For human subjects we developed a calibration routine in which the subject has to first fixate a LED with a head fixed laser pointer and then make eye movements while keeping the head still. In this way points on the curves depicted in figure 2 can be sampled. This calibration paradigm is rather intricate and although humans after being instructed perform very well animal subjects need to be trained before performing adequately. Therefore, I am currently developing a calibration paradigm that only requires the fixation of randomly distributed targets. This task is readily learned by animal subjects and has been used extensively in oculomotor studies. Currently, I employ simulations of the oculomotor system and the DMI signal to determine the optimal number of targets, target locations and ANN settings. Subsequently, I test my predictions by performing experiments with human subjects.
The ANN approach has another advantage: the networks take small in-homogeneities of the primary magnetic field into account and even more important the remnant primary signal. Due to small electrical and geometrical differences between the pickup coil and the anti-coil in practice it is not possible to perfectly cancel the primary field signal. This primary remnant can be described as a head-dependent DC-offset (Bremen et al. 2007B). Although the size of this remnant does not pose a problem for the networks it can be problematic for the AD-conversion. The ring signal is usually quite small and you want to adjust your conversion range accordingly. However, if the primary remnant is a tenfold or even hundredfold bigger than the DMI signal you are limited in your possibilities.

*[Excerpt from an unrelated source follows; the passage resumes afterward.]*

NiSi2 [Fm-3m], In migration by the vacancy mechanism, fluorite-type, on Ni's site, paired with a vacancy of Ni | r²SCAN (remark: In r2SCAN the search met a form with two or more host atoms on other elements' sites, 3.3 eV under the path's top) | migration barrier (in all three dimensions) 3.83 eV
HfZrO4, He migration by the interstitial mechanism, ordered ferroelectric, charge 0 | r²SCAN (remark: this method missed its lab check) | migration barrier (within the (0 1 0) plane) 1.40 eV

In order to minimize the remnant primary signal we had to experiment a bit. Our technician build several prototypes according to our specifications of the - as we call it - DMI assembly (frame that holds the pickup coil and anti-coil). We wanted to have a frame that yields the best cancellation possible, is light-weight and is easy to build and use. We started out with a mobile version of the bite-board used with the classical head-restrained DMI method (Fig. 3A). However, as you can surely imagine this thing is not very comfortable; especially when you have to bite on it for an hour (a typical recording session with the DMI method can last that long). In addition, it was not very aerodynamic impeding your head movements and even worse it introduced enormous vibration artifacts in the vertical channel. Cancellation per se was quite okay though. After having done one of those tiresome experiments we thought: Keep it simple! We just taped the pickup coil and anti-coil to our skins (Fig. 3B). But - and we could have known this in before hand - cancellation was really bad. Although the coils were electrically quite similar the angle between the two coils was enormous. They therefore picked up a different amount of field lines. We forgot about this attempt very quickly since we finally came up with a sunglass frame on which the two coils could be mounted (Fig. 4). This DMI assembly yields the best results according to the above mentioned criteria and doesn’t it look cool?